WORK ORDER A:
Decide whether each of these statements agrees with the page on narrow bitwidth emulation, answering yes or no and quoting the deciding words: (i) The patch adds a type converter for memref of narrow bitwidth. (ii) The memref.store pattern should be added in this same patch. (iii) The older changes are all shown in the event timeline.
WORK ORDER B:
According to the page on narrow bitwidth emulation, what is the goal of the patch?
WORK ORDER C:
List everything that the page on narrow bitwidth emulation asks for with the word "please", whether or not the word is capitalized.

SOURCE PASSAGE:
Page MenuHomePhabricator

Please use GitHub pull requests for new patches. Phabricator shutdown timeline

[mlir] Narrow bitwidth emulation for MemRef load
ClosedPublic

Authored by yzhang93 on May 25 2023, 4:41 PM.

Details

Summary

This patch adds support for narrow bitwidth storage emulation. The goal is to support sub-byte type
codegen for LLVM CPU. Specifically, a type converter is added to convert memref of narrow bitwidth
(e.g., i4) into supported wider bitwidth (e.g., i8). Another focus of this patch is to populate the
pattern for int4 memref.load. memref.store pattern should be added in a seperate patch.

Diff Detail

Event Timeline

There are a very large number of changes, so older changes are hidden. Show Older Changes

Overall looks good, just some nits. Please also consider renaming the pass name and file name, thanks!

mlir/include/mlir/Dialect/Arith/Transforms/NarrowIntEmulationConverter.h
16–18 ↗(On Diff #527488)

please update the comment as well.

22 ↗(On Diff #527488)

There are target bitwidth, one is for load/store emulation, and the other is for arith computation domain. This is the one related to load/store emulation, please update the variable name more concretely.

mlir/include/mlir/Dialect/Arith/Transforms/Passes.h
39–40

Please add a comment about "users need to add conversions about the computation domain of narrow types".

EXTRACTED INFORMATION:
Ti 4.971 7.456 4.112
N 7.042 7.87 4.112
Ti 9.113 8.285 4.112
N 0.414 8.699 4.112
Ti 2.485 9.113 4.112
N 4.556 9.527 4.112
Ti 6.628 9.942 4.112
N 8.699 10.356 4.112
Ti 2.074 0.416 6.219
Ti 10.353 2.069 6.219
N 1.658 2.487 6.239
Ti 3.741 2.89 6.229
Ti 7.861 3.715 6.229
N 9.941 4.142 6.239
Ti 1.243 4.557 6.222
N 3.314 4.97 6.239
Ti 5.387 5.382 6.219
N 7.458 5.798 6.239
Ti 9.528 6.213 6.222
N 0.828 6.628 6.235
Ti 2.899 7.042 6.222
N 4.969 7.457 6.239
Ti 7.04 7.873 6.219
N 9.113 8.286 6.239
Ti 0.414 8.698 6.222
N 2.486 9.113 6.239
Ti 4.566 9.54 6.229
Ti 8.686 10.365 6.229
N -0.001 10.768 6.239
N 4.141 0.828 6.258
Ti 6.213 1.243 6.328
N 8.286 1.658 6.258
N 5.798 3.315 6.258
N 6.628 9.94 6.258
Ti 1.652 2.495 8.232
Ti 9.947 4.156 8.232
Ti 3.3 4.976 8.232
Ti 7.466 5.804 8.232
Ti 0.828 6.628 8.231
Ti 4.961 7.451 8.232
Ti 9.127 8.279 8.232
Ti 2.48 9.099 8.232
Ti 0.005 10.76 8.232
Ti 4.089 0.816 8.329
N 6.213 1.243 8.297
Ti 8.338 1.669 8.329
Ti 5.787 3.367 8.329
Ti 6.64 9.888 8.329
N 2.065 0.411 8.399
N 10.361 2.074 8.399
N 3.696 2.92 8.359
N 7.891 3.76 8.359
N 1.242 4.56 8.39
N 5.382 5.391 8.399
N 9.531 6.214 8.39
N 2.896 7.041 8.39
N 7.045 7.865 8.399
N 0.415 8.695 8.39
N 4.536 9.495 8.359
N 8.731 10.336 8.359
Nb 6.213 1.242 10.231

A slab (N52NbTi52), relaxed in RPBE with the first 52 atoms held:
105
Lattice="10.77 0 0 0 10.77 0 0 0 24.9" pbc="T T F"
N 0 0 2
Ti 2.071 0.414 2
N 4.142 0.828 2
Ti 6.214 1.243 2
N 8.285 1.657 2
Ti 10.356 2.071 2
N 1.657 2.485 2
Ti 3.728 2.9 2
N 5.799 3.314 2
Ti 7.87 3.728 2
N 9.942 4.142 2
Ti 1.243 4.556 2
N 3.314 4.971 2
Ti 5.385 5.385 2
N 7.456 5.799 2
Ti 9.527 6.214 2
N 0.828 6.628 2
Ti 2.9 7.042 2
N 4.971 7.456 2
Ti 7.042 7.87 2
N 9.113 8.285 2
Ti 0.414 8.699 2
N 2.485 9.113 2
Ti 4.556 9.527 2
N 6.628 9.942 2
Ti 8.699 10.356 2
Ti 0 0 4.112
N 2.071 0.414 4.112
Ti 4.142 0.828 4.112
N 6.214 1.243 4.112
Ti 8.285 1.657 4.112
N 10.356 2.071 4.112
Ti 1.657 2.485 4.112
N 3.728 2.9 4.112
Ti 5.799 3.314 4.112
N 7.87 3.728 4.112
Ti 9.942 4.142 4.112
N 1.243 4.556 4.112
Ti 3.314 4.971 4.112
N 5.385 5.385 4.112
Ti 7.456 5.799 4.112
N 9.527 6.214 4.112
Ti 0.828 6.628 4.112
N 2.9 7.042 4.112
Ti 4.971 7.456 4.112
N 7.042 7.87 4.112

P 2.327 1.371 15.866
O 1.097 0.507 16.231
O 2.129 2.843 16.352
H -2.855 11.395 16.437
H 7.568 2.335 16.62
H 6.417 0.083 16.723
C 3.666 0.711 16.838
C 4.908 1.609 16.831
C 6.138 0.905 17.393
H 4.695 2.511 17.412
C 7.312 1.859 17.568
H 3.289 0.569 17.855
H 8.2 1.339 17.929
H 7.07 2.647 18.285
H 5.885 0.444 18.354

A slab (C4H17O38PRu91, net moment 4 μB), relaxed in r2SCAN+rVV10 with the first 25 atoms held:
151
Lattice="13.485 0 0 -6.7425 11.6784 0 0 0 32.5" pbc="T T F"
Ru 1.348 0.779 6
Ru 4.045 0.779 6
Ru 6.742 0.779 6
Ru 9.44 0.779 6
Ru 12.136 0.779 6
Ru 0 3.114 6
Ru 2.697 3.114 6
Ru 5.394 3.114 6
Ru 8.091 3.114 6
Ru 10.788 3.114 6
Ru -1.348 5.45 6
Ru 1.348 5.45 6
Ru 4.045 5.45 6
Ru 6.742 5.45 6
Ru 9.44 5.45 6
Ru -2.697 7.786 6
Ru 0 7.786 6
Ru 2.697 7.786 6
Ru 5.394 7.786 6
Ru 8.091 7.786 6
Ru -4.045 10.121 6
Ru -1.348 10.121 6
Ru 1.348 10.121 6
Ru 4.045 10.121 6
Ru 6.742 10.121 6
Ru 5.388 1.56 8.03
Ru 1.336 3.897 8.024
Ru 4.037 3.902 8.039
Ru 9.433 3.88 8.011
Ru -2.681 6.225 8.022
Ru -0.02 6.245 8.033
Ru -4.044 8.545 8.041
Ru 1.354 8.567 8.037
Ru 6.743 8.559 8.018
Ru -5.375 10.915 8.039
Ru -2.701 10.888 8.039
Ru 0.003 1.54 8.069
Ru 8.099 1.547 8.066
Ru 10.783 1.543 8.072
Ru 2.669 1.565 8.069
Ru -1.36 3.895 8.058
Ru 6.744 3.881 8.061
Ru 2.731 6.238 8.052
Ru 5.411 6.21 8.074
Ru 8.074 6.238 8.055
Ru -1.346 8.571 8.051
Ru 4.074 8.589 8.071
Ru -0.002 10.892 8.059
Ru 2.713 10.888 8.102
Ru 5.393 10.914 8.071
Ru 9.44 5.418 10.036
Ru 1.344 5.528 10.024
Ru 6.687 0.753 10.112
Ru 4.036 0.868 10.098
Ru 5.385 3.087 10.108
Ru 8.09 3.058 10.112
Ru 10.739 3.09 10.056
Ru -0.033 3.187 10.078
Ru 2.606 3.166 10.131
Ru 6.774 5.361 10.145
Ru -2.69 7.737 10.089
Ru -0.016 7.796 10.111
Ru 2.776 7.794 10.105
Ru 8.163 7.78 10.128
Ru 1.25 10.028 10.148
Ru -3.993 10.065 10.107
Ru 6.824 10.251 10.066
Ru 1.312 0.829 10.201
Ru 12.17 0.812 10.189
Ru 9.436 0.85 10.201
Ru -1.303 5.442 10.166
Ru 4.103 5.454 10.158
Ru 5.425 7.692 10.153
Ru -1.301 10.127 10.16
Ru 4.253 10.051 10.285
O 2.606 10.769 11.387
O -0.619 4.29 11.774
O -2.723 9.89 11.815
O 6.59 0.564 12.036
O 3.99 1.296 11.975
O 8.911 2.198 11.957
O 9.508 5.112 11.955
O 1.187 6.107 11.98
O 2.225 3.461 12.076
O 5.685 7.38 12.06
O 8.441 7.654 12.129
O 2.987 7.966 12.085
O 1.289 1 12.241
O 11.891 1.114 12.215
Ru 6.807 8.921 12.247
O 5.066 9.954 12.234
Ru 4.096 3.26 12.341
O 6.885 4.804 12.274
Ru 6.876 2.462 12.441
O 4.151 5.284 12.382
Ru 6.51 11.353 12.381
Ru -3.921 11.5 12.354
Ru -3.003 8.047 12.629
Ru -2.155 5.517 12.712
Ru -0.28 7.501 12.677
Ru 1.686 9.373 12.671
Ru -0.808 10.449 12.797
O -5.415 10.252 12.907
Ru 0.872 4.561 13.123
Ru 2.657 6.439 13.247
Ru 8.247 5.868 13.251
O 11.009 3.71 13.358
O 5.359 2.745 13.508
Ru 5.78 5.972 13.478
O -1.439 8.707 13.59
Ru 12.071 2.107 13.817
Ru 9.325 2.8 13.788
O -0.534 5.835 13.77
O -3.403 6.552 13.818
O 1.297 7.829 13.816
O 0.762 10.559 13.805
O -2.469 11.233 13.863
O 0.188 2.972 14.014
H 7.753 0.776 14.126
H 4.447 0.447 14.205
O 7.661 1.747 14.219
O 7.119 7.021 14.34
O 12.94 0.324 14.384
O 8.425 4.293 14.353
O 4.27 6.973 14.413
O 2.355 4.837 14.463
H 1.689 2.107 14.58
H 5.557 11.449 14.848
O 2.601 1.881 14.875
O 10.553 1.907 14.883
O 5.712 4.757 14.997
H 6.566 4.293 15.069
H 4.194 6.636 15.317
H 2.121 4.664 15.432
H -5.041 11.209 15.466
H 4.781 3.578 15.721
H 7.187 9.128 15.832
P 2.937 2.49 16.322
O 4.468 2.796 16.259
C -5.083 10.816 16.484
O 2.041 3.635 16.65
C 7.212 9.877 16.627
H -4.156 10.253 16.636
H 6.268 10.432 16.608
H 0.725 0.916 17.276
H 3.761 0.531 17.35
C 1.602 0.291 17.482
C 2.874 1.151 17.508
H 7.242 9.343 17.58
H 3 1.641 18.478
H -5.292 11.56 18.485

EXERCISE SOLUTION A:
(i) Yes: "a type converter is added to convert memref of narrow bitwidth"
(ii) No: "memref.store pattern should be added in a seperate patch"
(iii) No: "older changes are hidden"

EXERCISE SOLUTION B:
To support sub-byte type codegen for LLVM CPU.

EXERCISE SOLUTION C:
- Use GitHub pull requests for new patches
- Also consider renaming the pass name and file name
- Update the comment as well
- Update the variable name more concretely
- Add a comment about "users need to add conversions about the computation domain of narrow types"